Source: arXiv:2605.06627 · Published 2026-05-07 · By Ilya Borovik

TL;DR

PianoCoRe addresses a persistent bottleneck in computational piano performance research: the fragmentation of existing symbolic music datasets across incompatible formats, narrow composer coverage, missing score alignments, and inconsistent or legally ambiguous metadata. Rather than collecting new recordings, the paper systematically ingests six major open-source piano MIDI corpora (ASAP/(n)ASAP, ATEPP, GiantMIDI-Piano, PERiScoPe, Aria-MIDI, and PDMX scores), resolves cross-dataset identity collisions at the musical-work level, and outputs a four-tier unified collection totaling 250,046 performances of 5,625 pieces by 483 composers (21,763 hours). The legal grounding is explicit: only EU public-domain works are included, making PianoCoRe more legally stable than predecessors that draw on contemporary competitions or copyrighted editions.

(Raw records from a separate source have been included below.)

Computed values

Task: estimate the PBEsol result for the neutral V(N) defect (next to 1 Ge) in Ge1 Mg1 N2 (P3m1, no. 156) (36 atoms per supercell) (remark: doubtful).
Answer: total spin magnetic moment of the cell 0.103 μ_B and highest spin moment of any atom 0.003 μ_B

Q: What does PBE give for B4 N3 P1 (Cm, no. 8)?
A: The aggregate compressional wave velocity VP is 13.77 km s⁻¹, the transverse acoustic velocity vT in polycrystalline form is 8.886 km s⁻¹ and the Debye temperature from elastic constants is 1494 K.

Task: estimate the PW91 result for a (10-10)-oriented hcp Ru surface (11.8 Å slab).
Answer: calculated energy gap 0.00 eV
Experiment gives bulk Ru (P63/mmc) a band gap of 0 eV (a metal, no gap).

Q: What does PBEsol give for a (100)-oriented ordered In0.5Ga0.5As surface (Pmn2_1, no. 31) (8.3 Å slab)?
A: The surface formation energy is 0.49 J m⁻².

Q: What does HSE06 give for 1T-HfSe2 (P-3m1)?
A: The calculated direct gap Eg,dir is 2.130 eV.
Experiment gives it a smallest direct gap of 2.02 eV (1T, reflectivity).

Task: estimate the revPBE result for ordered ZnSe0.25S0.75 (P-43m, no. 215).
Answer: energy of mixing ΔE_mix (reference states: ZnS and ZnSe, both in space group F-43m) 8.134 meV per atom

Task: estimate the SevenNet-0 (machine-learned potential) result for Hf1 N3 Ti2 (R32, no. 155).
Answer: transverse acoustic velocity vT in polycrystalline form 3.841 km s⁻¹ and Debye temperature from elastic constants 582.4 K

Q: What does PBE give for the (11-20) surface of BaCd2Sb2 (P-3m1) (7.3 Å film)?
A: The mean distance to the closest neighbouring atom is 2.997 Å, the vertical distance between the film's topmost and bottommost nuclei is 5.220 Å and the minimum nearest-neighbour distance is 2.869 Å.

Q: What does PBE give for Yb4SO3 (Pm-3m) (remark: doubtful)?
A: The mean atomic volume is 16.1 Å³ per atom.

Q: What does PBEsol give for a (10-10)-oriented trigonal Li2ZrF6 surface (12.9 Å slab)?
A: The surface formation energy is 0.28 J m⁻².

Q: What does HSEsol give for Cl5 Cs2 I1 Pb1 Sn1 (Pmmm, no. 47)?
A: The calculated energy gap is 1.85 eV.

Q: What does revPBE give for Pt (Fm-3m, no. 225) (remark: doubtful)?
A: The DOS within ~0.4 eV of EF is 1.546 states/eV per atom.

Q: What does PET-OMat-S (machine-learned potential) give for As3 Fe4 S4 Sb1 (P1, no. 1)?
A: The shear modulus (VRH average) is 100.3 GPa, the E_Hill is 246.8 GPa, the maximum phonon frequency at Γ (simulation cell) is 472.4 cm⁻¹, the energy of mixing ΔE_mix (reference states: FeSbS and FeAsS, both in space group P21/c) is 17.30 meV per atom, the isotropic Poisson ratio (VRH) is 0.230 and the aggregate compressional wave velocity VP is 6.675 km s⁻¹.

Q: What does PBEsol give for the (100) surface of W2CoPtP2 (Pmn21) (7.9 Å film)?
A: The WF is 5.12 eV.

Q: What does PET-MAD-S 1.6 (machine-learned potential) give for a (111)-oriented Bi1 Mg3 surface (Pm-3m, no. 221) (7.9 Å slab)?
A: The surface formation energy is 0.49 J m⁻².

Task: estimate the LDA result for Pd (Fm-3m, no. 225).
Answer: mean atomic volume 14.1 Å³ per atom
In the lab, Pd (Fm-3m) shows a volume of 14.71 Å³/atom (diffraction).

Q: What does PBEsol give for the (11-20) surface of HfWN2 (P-6m2) (8.8 Å film)?
A: The mean distance to the closest neighbouring atom is 2.110 Å, the vertical distance between the film's topmost and bottommost nuclei is 7.475 Å and the minimum nearest-neighbour distance is 1.998 Å.

Task: estimate the PBEsol result for a (11-20)-oriented Hf1 Mo1 N2 surface (P-6m2, no. 187) (7.2 Å slab).
Answer: WF 3.21 eV

Q: What does PBE give for a (001) slab of galena (PbS) (8.9 Å slab)?
A: The calculated energy gap is 0.94 eV.
As measured, bulk PbS (Fm-3m) has a band gap of 0.41 eV (direct).

Task: estimate the GLLB-SC result for ordered ZnS0.8Se0.2 (Cm, no. 8).
Answer: calculated energy gap 3.29 eV

Q: What does r²SCAN give for Hg5 Se3 Te3 Zn1 (Cm, no. 8)?
A: The mean interatomic distance between mercury and its 4 nearest neighbouring atoms is 2.756 Å.

Q: What does r2SCAN+D3(BJ) give for a sheet of Bi2 Te3 (R-3m, no. 166) (1 ML)?
A: The ionisation energy is 5.59 eV.
Experiment gives Bi2 Te3 (R-3m) an ionisation energy of 5.3 eV (photoemission threshold).

Task: estimate the LDA result for the (11-20) surface of NiZnSe2 (R-3m) (5.4 Å film).
Answer: WF 5.02 eV

Q: What does HSEsol give for the (11-20) surface of LuCuNI (P3m1) (3.7 Å film)?
A: The ionisation energy is 5.00 eV.

Task: estimate the PBE result for a (101)-oriented Cu2 Se2 Tl1 surface (I4/mmm, no. 139) (7.3 Å slab).
Answer: WF 5.24 eV

Task: estimate the RPBE+D3 result for As1 Be1 K4 P1 (R3m, no. 160) (remark: doubtful).
Answer: hole conductivity effective mass (directional harmonic mean) 2.838 m₀

Task: estimate the PBEsol result for a (100)-oriented Al1 Ga1 S3 surface (C2/m, no. 12) (22.7 Å slab).
Answer: surface formation energy 0.16 J m⁻²

Q: What does AM05 give for the neutral V(C) defect (site 1 of 3) in C3 Ge2 Si4 Sn1 (Cm, no. 8) (supercell size: 30 atoms, reference: pure elements) (remark: doubtful: it includes the strain energy of another functional's geometry)?
A: The energy of formation is 1.46 eV.

Q: What does PET-OMAD-S (machine-learned potential) give for the neutral V(W) defect (next to 2 Se, 4 Te and 2 W) in ordered W0.5Mo0.5Se0.25Te1.75 (Pm, no. 6) (supercell size: 24 atoms, reference: pure elements) (remark: doubtful: it includes the strain energy of another functional's geometry)?
A: The energy of formation is 1.82 eV.

Task: estimate the PBEsol result for the (101) surface of FeCu4Al5 (P4/mmm) (11.5 Å film) (remark: doubtful).
Answer: surface formation energy 1.84 J m⁻²

Q: What does PBE+D3(BJ) give for a neutral S vacancy (site 4 of 4) in W3MoS4Te4 (Pm) (24-atom cell)?
A: The DOS within ~0.4 eV of EF is 0.376 states/eV per atom.

Task: estimate the MACE-MPA-0 (machine-learned potential) result for a (010)-oriented As2 Ga3 Sb1 surface (Imm2, no. 44) (12.4 Å slab).
Answer: surface formation energy 0.56 J m⁻²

The core technical contributions beyond aggregation are a MIDI quality classifier and a pipeline called RAScoP (Refined Alignment for Scores and Performances). The quality classifier distinguishes four classes — score-like, high-quality, low-quality, and corrupted — trained on heuristically labeled data derived from deduplication signals and alignment ratios, enabling the filtered PianoCoRe-B subset. RAScoP operates on pre-computed note-level alignments from Parangonar's DualDTWNoteMatcher and post-processes them to remove local timing outliers (e.g., crossed-onset errors where adjacent notes swap temporal order) and interpolate missing performed notes from the score, yielding the note-aligned PianoCoRe-A/A* subsets. PianoCoRe-A provides 157,207 score-aligned performances — the largest such open-source collection reported to date.

A downstream evaluation using an expressive performance rendering model trained on PianoCoRe versus smaller or noisier subsets shows improved generalization to unseen pieces, though the evaluation is not a full ablation across all tiers and the rendering model architecture is borrowed rather than novel. The dataset is archived on Zenodo and mirrored on Hugging Face, with MusicXML and MIDI scores, refined MIDI performances, compressed .npz alignment files, and per-file quality label probabilities.

Key findings

• PianoCoRe-A contains 157,207 note-aligned score-performance pairs covering 1,591 unique scores — described as the largest open-source note-aligned piano MIDI collection to date, compared to (n)ASAP's 1,067 performances across 222 scores.
• PianoCoRe-C (complete, unfiltered) contains 250,046 performances of 5,625 pieces by 483 composers totaling 21,763 hours; the deduplicated PianoCoRe-B retains 214,092 performances (18,757 hours) after quality filtering.
• The Numba JIT-optimized DTW alignment runs approximately 12× faster than the unoptimized DualDTWNoteMatcher on the ASAP dataset, making millions of pairwise alignments computationally feasible.
• 5,501 Aria-MIDI files and 92 PERiScoPe files contained 'infinite pitch' transcription artifacts (notes spanning to end-of-file due to unmatched note-on/off events); these were detected and corrected algorithmically.
• The content-based deduplication heuristic uses a 50 ms onset-proximity threshold and 50% note-overlap criterion for clustering; one 'lead' file per cluster is retained, prioritizing recorded over transcribed sources.
• RAScoP's refinement demonstrably reduces temporal noise and eliminates tempo outliers in aligned performances, as shown qualitatively in the paper's figures (Fig. 4 shows before/after alignment crossing errors; Fig. 5 illustrates the pipeline steps).
• The median number of performances per piece in PianoCoRe-C is 8 and the mean is 44; 1,104 pieces have 50 or more performance samples, supporting data-hungry modeling tasks.
• An expressive performance rendering model trained on PianoCoRe shows improved robustness on unseen pieces relative to models trained on raw or smaller individual datasets (exact metric values not specified in the truncated text).

Methodology — deep read

The construction pipeline operates in three conceptually distinct phases: source ingestion and identity resolution, quality filtering and deduplication, and alignment refinement.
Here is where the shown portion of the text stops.